After making a £1 million loss in 2012/13, distributor Northamber has been on a mission to turn the business around.
In 2014, we spoke to the firm about how it was going to achieve that through embracing emerging categories, strengthening its IT business and hiring experienced staff.
In August 2015, Northamber’s director, Alex Phillips, reiterated that they firm was becoming more flexible, signing more deals and feeling a lot more confident about the year ahead.
The strategy appears to be working as Northamber has just released its financials for the year ended June 30th 2015, revealing an increase in turnover of £2.6m (4.1 per cent) and a £269,000 reduction in the comparative pre-tax loss (from £1,155,000 to £886,000).
With further ongoing actions to refine trading, Northamber was able to increase its gross margin from 6.8 per cent to 7.0 per cent.
So it looks like things are starting to move in the right direction for the 35-year-old distributor.
In chairman David Phillips’ official statement, he revealed that the year to June 30th has been one of ‘contrasting fortunes’, detailing a positive performance in the first half of the year, followed in the second half by events ‘largely beyond or control’.
It seems one of these events was Microsoft’s launch of Windows 10.
“My positive statement at the interim stage, announcing an overall 18.1 per cent sales increase over the equivalent period last year, enabled a relatively confident and buoyant view of the Company’s progress.

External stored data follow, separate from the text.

Calculated properties

[r²SCAN] Ti substituting for Ir at the Σ5 (310)[001] symmetric tilt grain boundary in IrAl with the CsCl structure, one solute atom per 0.85 nm² (remark: not checked against measurements): E_seg,min (from a substitutional site in bulk IrAl, negative if bound) = -1.32 eV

First-principles data

Calculations on monoclinic Cr3Te4 with DFT-r2SCAN yield a mass density of 6.30 g/cc, an energy relative to competing phases of -14 meV per atom, a cohesive energy per atom of 3.25 eV/atom and a D(E_F) of 0.32 per eV per atom.
Calculations on SrTi4As6O24 [R-3] with DFT-r2SCAN yield a mass density of 3.75 g/cc, an energy relative to competing phases of -9 meV per atom and a cohesive energy per atom of 5.19 eV/atom.
With r2SCAN+rVV10, we obtain for Ge9Se16F4 [P1] a mass density of 4.41 g/cc, an energy relative to competing phases of 16 meV per atom and a cohesive energy per atom of 3.55 eV/atom.
Calculations on SnHgAg2Te4 [I-4] with r2SCAN+rVV10 yield a mass density of 6.51 g/cc, an energy relative to competing phases of 16 meV per atom and a cohesive energy per atom of 2.71 eV/atom.
With DFT-r2SCAN, we obtain for Ga2Fe3 [R-3m] a mass density of 7.44 g/cc, an energy relative to competing phases of 64 meV per atom, a cohesive energy per atom of 3.99 eV/atom and a D(E_F) of 0.48 per eV per atom.
With DFT-r2SCAN, we obtain for rhombohedral Cr2S3 a mass density of 3.86 g/cc and a cohesive energy per atom of 4.21 eV/atom. Experiment gives it a density of 3.77 g/cm³ (rhombohedral). Experiment gives Cr2S3 (phase not stated) a cohesive energy of 4.05 eV per atom (heats of formation).
With vdW-DF-cx, we obtain for PaRbBr6 [R-3m] a mass density of 4.41 g/cc and an energy relative to competing phases of -53 meV per atom.
Calculations on Th2La2O7 [Fd-3m] with r2SCAN+rVV10 yield a mass density of 7.75 g/cc, an energy relative to competing phases of 128 meV per atom and a cohesive energy per atom of 7.63 eV/atom.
Simulation summary

- germania (GeO2) (C2/m, #12): r²SCAN+D3(BJ) relative permittivity ε_r (electronic contribution, averaged over directions) 3.827, static refractive index n(0) averaged over directions 1.956; vs observed: GeO2 (P42/mnm): electronic permittivity 4.4 (along c); GeO2 (amorphous): refractive index 1.571
- AuCaSrP (F-43m, #216): GGA-PBEsol directionally averaged hole effective mass (harmonic mean) 0.130 mₑ, G_Hill 28.87 GPa, aggregate Young's modulus Y (VRH) 73.80 GPa, C11 118.6 GPa, C12 23.83 GPa
- Sn2Ca4SeO7 (Pm, #6): HSE06 hybrid DFT computed band gap E_g 1.4 eV
- SnGe5 (Imm2, #44), +4.5% biaxial strain parallel to (010): GGA-PBEsol min. optical phonon freq. at Γ (imag. as negative) 61.38 cm⁻¹
- Cu4Ni2Sn3Sb3 (R32), +3% biaxial strain in the (11-20) plane: DFT-LDA (remark: doubtful) ΔE vs. the undeformed cell 15.06 meV per atom
- Ca3SnSe4 (P4/mmm), -1.6% biaxial strain in the (001) plane: CHGNet 0.3.0 (machine-learned potential) volume 27 A^3/atom
- Al3BP4 (Amm2, #38): SG4 volume 18 A^3/atom
- Hf2ZrTiN4 (P-6m2): PET-MAD-S 1.6 (machine-learned potential) (remark: without LO-TO splitting) highest-frequency Γ mode without LO–TO splitting 661 cm⁻¹
- MnHfCl6 (R-3): GGA-PBEsol (remark: without LO-TO splitting) highest-frequency Γ mode without LO–TO splitting 340 cm⁻¹
- ZnMgO2 (C2/c, #15): SevenNet-l3i5 (machine-learned potential) (remark: without LO-TO splitting) highest-frequency Γ mode without LO–TO splitting 661 cm⁻¹
- TiCu2Ag2Te4 (I-42m, #121), -1.5% biaxial strain parallel to (001): r²SCAN0 computed minimum direct band gap 2.628 eV, ΔE vs. the undeformed cell 2.269 meV per atom, half-trace of the in-plane stress tensor (compression negative) -0.915 GPa
- TiZrTe4 (P2/m, #10): r²SCAN+D3(BJ) min. Te–1NN distance 2.786 Å, longest Te–X distance (X = first-shell neighbor) 2.880 Å
- InGa2Al2As5 (I-4m2), -3% uniaxial strain along [110]: SevenNet-0 (machine-learned potential) (remark: without LO-TO splitting) highest-frequency Γ mode without LO–TO splitting 329 cm⁻¹
- GaInS2 (P2_1/m, #11), +2.4% biaxial strain parallel to (010): r2SCAN meta-GGA volume 30 A^3/atom
- AlAuTi (F-43m, #216): DFT-LDA m_e* 0.61 mₑ
- Zn2Sc6O (Fm-3m): HSEsol Poisson's ratio (Voigt–Reuss–Hill average) 0.214, isotropic aggregate V_P 6.219 km s⁻¹, v_t (polycrystal) 3.750 km s⁻¹, Debye temperature from elastic constants 468.7 K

DFT results

alpha-molybdenum trioxide in Pnma, #62; r²SCANh; theoretical band gap: 3.23 eV [experiment: band gap = 2.9 eV (direct)]
rock-salt RbBr in Fm-3m; BLYP; TO phonon at Γ: 69.9 cm⁻¹ [experiment: zone-centre TO phonon = 89.3 cm⁻¹ (infrared absorption maximum)]
spinel CdCr2Se4 in Fd-3m; r2SCAN; lattice constant a: 10.806 Å [experiment: a = 10.755 Å (spinel)]
rock-salt tantalum carbide; rVV10; volume: 11.4 Å³ per atom [experiment: volume = 11.04 Å³/atom (diffraction)]
CaB6 in Pm-3m; HSEsol; volume: 10.0 Å³ per atom [experiment: volume = 10.17 Å³/atom (diffraction)]
bismoclite (bismuth oxychloride); r2SCAN; formation energy: -1.42 eV per atom [experiment: formation enthalpy = -369 kJ/mol, or -1.27 eV/atom (tetragonal)]
PbO (lead(II) oxide) in P4/nmm, #129; B3LYP (remark: it relaxed far from the starting structure); static dielectric constant: 11.5 [experiment: static permittivity = 25.9 (tetragonal, 298 K)]
Ta-Pt compound TaPt3 in P21/m, #11; r²SCANh; formation energy: -0.83 eV per atom
K2Mg(CO3)2 (potassium magnesium carbonate) in R-3m, #166; optB88-vdW; theoretical band gap: 4.11 eV
nickel silicide Ni31Si12 in P321, #150; PBE0; lattice constant a: 6.568 Å; lattice constant c: 12.203 Å [experiment: a = 6.671, c = 12.288 Å (diffraction)]
Sr3Cr2O8 in R-3m; r²SCANh; theoretical band gap: 1.50 eV
orthorhombic calcium hydride; HSEsol; theoretical band gap: 3.90 eV
pyrite-type nickel diselenide; PBE+U; theoretical least direct gap: 1.16 eV
coulsonite (V2FeO4); HSE06; isotropic shear modulus: 59.4 GPa; isotropic Young's modulus: 161 GPa; isotropic Poisson's ratio: 0.353
CdEuGeSe4 in Ama2, #40; vdW-DF3-opt2; spin moment of Eu: 6.75 μB
spinel cadmium ferrite in Fd-3m, #227; HSE06+D3; formation energy: -1.56 eV per atom [experiment: formation enthalpy = -1065 kJ/mol (298 K)]
tetragonal thallium monoselenide; PBE0; theoretical least direct gap: 1.89 eV [experiment: smallest direct gap = 0.99 eV (in the basal plane, polarised optical measurement)]
NbN in Fm-3m; vdW-DF3-opt2; bulk modulus: 323 GPa [experiment: bulk modulus = 319 GPa (on a polycrystal)]
tetragonal CsAuCl3 perovskite in I4/mmm; BLYP; lattice constant a: 7.897 Å; lattice constant c: 11.670 Å [experiment: a = 7.49, c = 10.87 Å (tetragonal perovskite superlattice)]
spinel zinc manganite; revPBE+D3; highest phonon at Γ with LO-TO splitting: 669 cm⁻¹
inverse spinel nickel ferrite in Imma, #74; vdW-DF2; formation energy: -1.46 eV per atom [experiment: NiFe2O4 (Fd-3m): formation enthalpy = -1081.1 kJ/mol]
ytterbium silver germanide YbAgGe in P-62m, #189; LDA; spin moment of Yb: 0.00 μB [experiment: ordered moment = 1.62 μB (for Yb, neutron diffraction)]
wurtzite ZnS in P63mc, on the r2SCAN structure; r²SCAN with independent particles and HSE06's gap, at long wavelengths; refractive index: 2.28; birefringence: 0.0170 [experiment: ZnS (cubic, F-43m): refractive index = 2.4 (at 632 nm, 298 K); ZnS (wurtzite, P63mc): size of the birefringence = 0.004 (single crystal, at 1400 nm)]
barium samarium zinc oxide BaSm2ZnO5 in Pnma, #62; HSEsol; volume: 14.2 Å³ per atom [experiment: volume = 14.64 Å³/atom (diffraction)]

Calculated properties

Compound	System	Functional	Remark	C_Q(⁷¹Ga) [MHz]
non-crystalline InGaZnO4 formed by cooling at 270 kelvin per picosecond	Ga atom (bonded to 5 O; to 4 O without the defect; 3.25 Å from the defect) at an O vacancy (charge 0; the missing O was bonded to 1 Ga and 2 Zn; nearest metals Ga at 1.5 Å, Zn at 1.7 Å, Zn at 1.9 Å, Ga at 2.7 Å and Ga at 2.7 Å)	LAK on r2SCAN geometries	such values missed their lab check; a learned potential made the glass; includes a lasting rearrangement of the glass	-17.3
Computed values

crystal & space group & system & theory & volume [Å³ per atom] & observed \\
\hline
CuInS2 & R3m & - & PET-OMat-S (machine-learned potential) & 21.7 & CuInS2 (I-42d): volume 21.04 Å³/atom (diffraction) \\
Ag3Al5 & Cmm2 & - & DFT (r2SCAN) & 16.4 & - \\
CaGa2SiN4 & I-42m & P = 6 GPa & DFT (r2SCAN) & 11.2 & - \\
VPt & P4/mmm & +2% strain applied along the [001] axis & DFT (PBEsol) & 14.0 & unstrained VPt (P4/mmm): volume 14.08 Å³/atom (diffraction) \\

First-principles data

Within r2SCAN+rVV10, a surface Hf atom (bonded to 6 O, and to N of the adsorbate; 1.8 Å below the adsorbate-free surface's top heavy atom) beside intact adsorbed NH3 on hydroxyl-covered monoclinic HfO₂(-111) with OH densities of 2.3 nm⁻² (terminal) and 2.3 nm⁻² (bridging) (coverage 0.76 per nm²) is found to have a minimum bond distance r_min(Hf–O) of 2.07 Å, a maximum Hf–O bond length of 2.24 Å and a Hf–N bond length to the adsorbate of 2.35 Å.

crystal	symmetry	system	method	result
CdSnAs2	No. 40	(001) plane strained biaxially by +1.5%, remaining dimensions unchanged	r2SCAN	mean distance to the nearest neighbour 2.629 Å; shortest distance from Sn to its first shell of neighbours 2.563 Å; longest distance from Sn to its first shell of neighbours 2.752 Å
InGaCrAlO6	No. 146	moments aligned ↑↑↓	PBEsol	mean distance to the nearest neighbour 1.940 Å
Mg4WTe3O16	No. 5	(001) plane strained biaxially by -3%, remaining dimensions unchanged	HSE06	mean distance to the nearest neighbour 1.879 Å; shortest distance from Te to its first shell of neighbours 1.817 Å; longest distance from Te to its first shell of neighbours 1.992 Å
LaLuO3	No. 156	uniaxially strained by +1.5% along [11-20], zero transverse strain	PBEsol	mean distance to the nearest neighbour 2.275 Å; shortest distance from O to its first shell of neighbours 2.140 Å; longest distance from O to its first shell of neighbours 3.094 Å
güggenite (MgCu2O3)	-	shear strain of +3% between the [100] and [001] directions	r2SCAN	mean distance to the nearest neighbour 1.934 Å; shortest distance from O to its first shell of neighbours 1.904 Å; longest distance from O to its first shell of neighbours 2.145 Å
CoPdSi	No. 129	fixed PdPtSi cell	r2SCAN	mean distance to the nearest neighbour 2.432 Å; mean distance from the Co site to its 4 nearest neighbours 2.344 Å
ReFe2Al	F-43m	on the lattice of MnFe2Al	r2SCAN	mean distance to the nearest neighbour 2.536 Å; mean distance from the Re site to its 8 nearest neighbours 2.536 Å
Ba2FeO5	I4mm	spins up-up-down	PBEsol	mean distance to the nearest neighbour 1.981 Å
YMn2SnSi	I4mm	+2% uniaxial strain along [110], other dimensions held	PBEsol	mean distance to the nearest neighbour 2.533 Å; shortest distance from Si to its first shell of neighbours 2.346 Å; longest distance from Si to its first shell of neighbours 2.346 Å
NiAs-type ScTe	No. 194	uniaxially strained by -2.4% along [11-20], zero transverse strain	r2SCAN	mean distance to the nearest neighbour 2.926 Å; shortest distance from Sc to its first shell of neighbours 2.926 Å; longest distance from Sc to its first shell of neighbours 2.938 Å
Nb4TeS7	No. 156	shear strain of +3.38% between the [11-20] and [0001] directions	r2SCAN+D3(BJ)	mean distance to the nearest neighbour 2.493 Å; shortest distance from Nb to its first shell of neighbours 2.459 Å; longest distance from Nb to its first shell of neighbours 2.791 Å
CdPb4S5	No. 139	fixed CdPb4Se5 cell	HSE06	mean distance to the nearest neighbour 2.654 Å; mean distance from the S site to its 6 nearest neighbours 3.052 Å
Calculated properties

Crystal  Space group  Method  Remark  Energy relative to the composition-weighted average of Sr3P2 and Sr3As2 in their P-3m1 forms [meV per atom]
monoclinic As3PSr6  #8  HSE  doubtful: it includes the strain energy of another functional's geometry  1.916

| formula | symmetry | case | method | magnetization M [μB/atom] |
|---|---|---|---|---|
| RuCoNi | P21/m | (010) surface, 3.8 Å film | DFT-PBEsol | 0.71 |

First-principles data

IrRh4Zr (space group P4/mmm); r²SCAN; shear modulus: 138 GPa; Young's modulus: 351 GPa
MgSr3As6O18I2 (space group R3); r2SCAN+rVV10; shear modulus: 34 GPa; Young's modulus: 85 GPa
GaInS3 (space group Cc); r²SCAN; shear modulus: 18 GPa; Young's modulus: 44 GPa
MnP-type palladium monosilicide (space group Pnma); r²SCAN; shear modulus: 67 GPa; Young's modulus: 176 GPa
pyrite-type iron diselenide; r²SCAN; shear modulus: 108 GPa; Young's modulus: 251 GPa
Cd5Se4S (space group P3m1); r2SCAN+rVV10; shear modulus: 14 GPa; Young's modulus: 39 GPa
Fe2NbLiP2 (space group Pmma); GGA-PBEsol; shear modulus: 92 GPa; Young's modulus: 234 GPa
PtPdY4 (space group Pmc21); r²SCAN; shear modulus: 22 GPa; Young's modulus: 61 GPa
AuPtLu (space group P-62m); r²SCAN; shear modulus: 26 GPa; Young's modulus: 74 GPa
Mn2BaGe4As3 (space group Amm2); r²SCAN; shear modulus: 26 GPa; Young's modulus: 67 GPa
MgSb2S4 (space group Pbam); r2SCAN+rVV10; shear modulus: 14 GPa; Young's modulus: 34 GPa
Al4FeZr (space group P4/mmm); r²SCAN; shear modulus: 83 GPa; Young's modulus: 202 GPa
Y3HfO(OH)11 (space group P1); r2SCAN+rVV10; shear modulus: 35 GPa; Young's modulus: 93 GPa
Tm2Te (space group P63/mmc); GGA-PBEsol; shear modulus: 37.1 GPa; Young's modulus: 92 GPa
Ga2Ti5N3 (space group R-3m); r²SCAN; shear modulus: 123 GPa; Young's modulus: 301 GPa
Be8SiB4 (space group R3m); r²SCAN; shear modulus: 166 GPa; Young's modulus: 369 GPa
W4Ta36KTe10 (space group I4/m), NSP calculation; r²SCAN; shear modulus: 25.3 GPa; Young's modulus: 63.2 GPa
MnVLu2C3 (space group Cm); GGA-PBEsol; shear modulus: 111 GPa; Young's modulus: 273 GPa
MgB2C2 (space group Cmce); r2SCAN+rVV10; shear modulus: 113 GPa; Young's modulus: 276 GPa
Fe4PS7 (space group R3); r²SCAN; shear modulus: 134 GPa; Young's modulus: 309 GPa
h-YMO (space group P63cm); r2SCAN+U; shear modulus: 77 GPa; Young's modulus: 200 GPa
Ni3SiO5 (space group R-3); r2SCAN+U; shear modulus: 51 GPa; Young's modulus: 133 GPa
Be4LiN3 (space group Cmcm); r²SCAN; shear modulus: 87 GPa; Young's modulus: 220 GPa
TeSeO4 (space group Pmc21); r2SCAN+rVV10; shear modulus: 14 GPa; Young's modulus: 36 GPa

Calculated properties

When Y5P4Sb (R-3m) (-4.5% biaxial strain in the (10-10) plane, other dimensions held) is calculated with r²SCAN, the near-Fermi-level density of states (DOS, window half-width ≈ 0.2 eV) is 0.144 states/eV per atom, the E_strained − E_unstrained is 70.85 meV per atom and the ⟨σ∥⟩ (tension positive) is -11.39 GPa.

When Sc2OS2 (P4/nmm) (+3.6% biaxial strain in the (001) plane, other dimensions held) is calculated with GGA-PBEsol, the near-Fermi-level density of states (DOS, window half-width ≈ 0.2 eV) is 0.174 states/eV per atom, the E_strained − E_unstrained is 31.22 meV per atom and the ⟨σ∥⟩ (tension positive) is 7.634 GPa.

We ran HISS on Fe2Pd3Ni3 (Pmmm) (-1% biaxial strain in the (001) plane) and found that its computed band gap is 0.00 eV.

We ran HSE on CdMn2SSe2 (Imm2) (remark: not the ground state) and found that its magnetic moment is 1.67 μB/atom.

When C2H6N10S2 (P-1) is calculated with rVV10, the atomic volume is 10.6 Å³/atom.

When Pd2TeSe6 (P-31m) is calculated with TM, the E_f is -0.16 eV atom⁻¹.

We ran PET-OMat-S (machine-learned potential) on WRu2Ni3Al4 (P4mm) and found that its atomic volume is 13.0 Å³/atom.

When VNi (Pm-3m) is calculated with rev-vdW-DF2 (remark: doubtful: the cell is unstable against strain in DFT), the C11 is 147.9 GPa, the C12 is 213.8 GPa and the C44 is 75.23 GPa.

When MnAl2Ge (Cmcm) (+3% biaxial strain in the (010) plane, other dimensions held) is calculated with GGA-PBEsol (remark: doubtful), the E_strained − E_unstrained is 22.17 meV per atom.

We ran r2SCAN+D3(BJ) on SeO2 (Aea2) (remark: doubtful) and found that its atomic volume is 15.8 Å³/atom. Measurements on SeO2 (P42/mbc) find a volume of 14.58 Å³/atom (139 K, diffraction).

We ran PET-MAD-S 1.6 (machine-learned potential) on CdMgS2 (I-42d) and found that its E_f is -1.25 eV atom⁻¹.

We ran rev-vdW-DF2 on NbWMo2Se8 (Imm2) and found that its E_f is -0.69 eV atom⁻¹.

We ran AM05 on InAl2N2P (P3m1) and found that its near-Fermi-level density of states (DOS, window half-width ≈ 0.2 eV) is 0.068 states/eV per atom.

We ran GGA-PBEsol on Mg2CdZn2Se5 (I-4m2) and found that its atomic volume is 25.0 Å³/atom.

When Ag9InSn2 (P-6m2) is calculated with r²SCAN, the atomic volume is 19.3 Å³/atom.

When Co8RuIr (P3m1) is calculated with SevenNet-0 (machine-learned potential), the lowest zone-centre optic mode frequency (negative when imaginary) is 27.33 cm^-1.

When rock-salt SnTe (Fm-3m) (-0.8% uniaxial strain along [001]) is calculated with OFR2, the atomic volume is 31.0 Å³/atom. Measurements on unstrained SnTe (Fm-3m) find a volume of 31.45 Å³/atom (diffraction).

That was supported by our management accounts showing we had broken back into operating profit in March 2015,” said Phillips.
“At the time, I raised a commercially prudent note of caution and that then proved well founded. On March 19th, and just a week after the interims, Microsoft announced the cancellation of Windows 9 and the proposed ‘summer launch’ of Windows 10 later in 2015, later identified as July 29th.”
Phillips went on to explain how the firm was affected by the removal of support for XP, the criticisms of Windows 8 and the free upgrades to Windows 10, as well as the new operating system’s issues.
“After the earlier removal of support for XP and the criticisms of Windows 8, the resultant uncertainty created within the commercial user sector, running business critical legacy software and peripheral devices, was such that a strong hiatus was created in the otherwise normal anticipated demand run-rates,” he said.
“Whilst seeking to support new product sales during the uncertainty, Microsoft simultaneously announced the offer of free upgrades from Windows 7 and 8 to Windows 10. Commercial users, however, proved understandably reticent to risk any unnecessary data or incompatible hardware or software exposures.”
After the eventual release of Windows 10 and the press reports of discovered problems and awaited fixes, Northamber believes this served to continue the hiatus.
With regards to the future, Phillips commented: “After too many years in this sector, we remain prudently optimistic that we will continue to reverse the trend in the company of the last few years and provide a profitable business for the future.”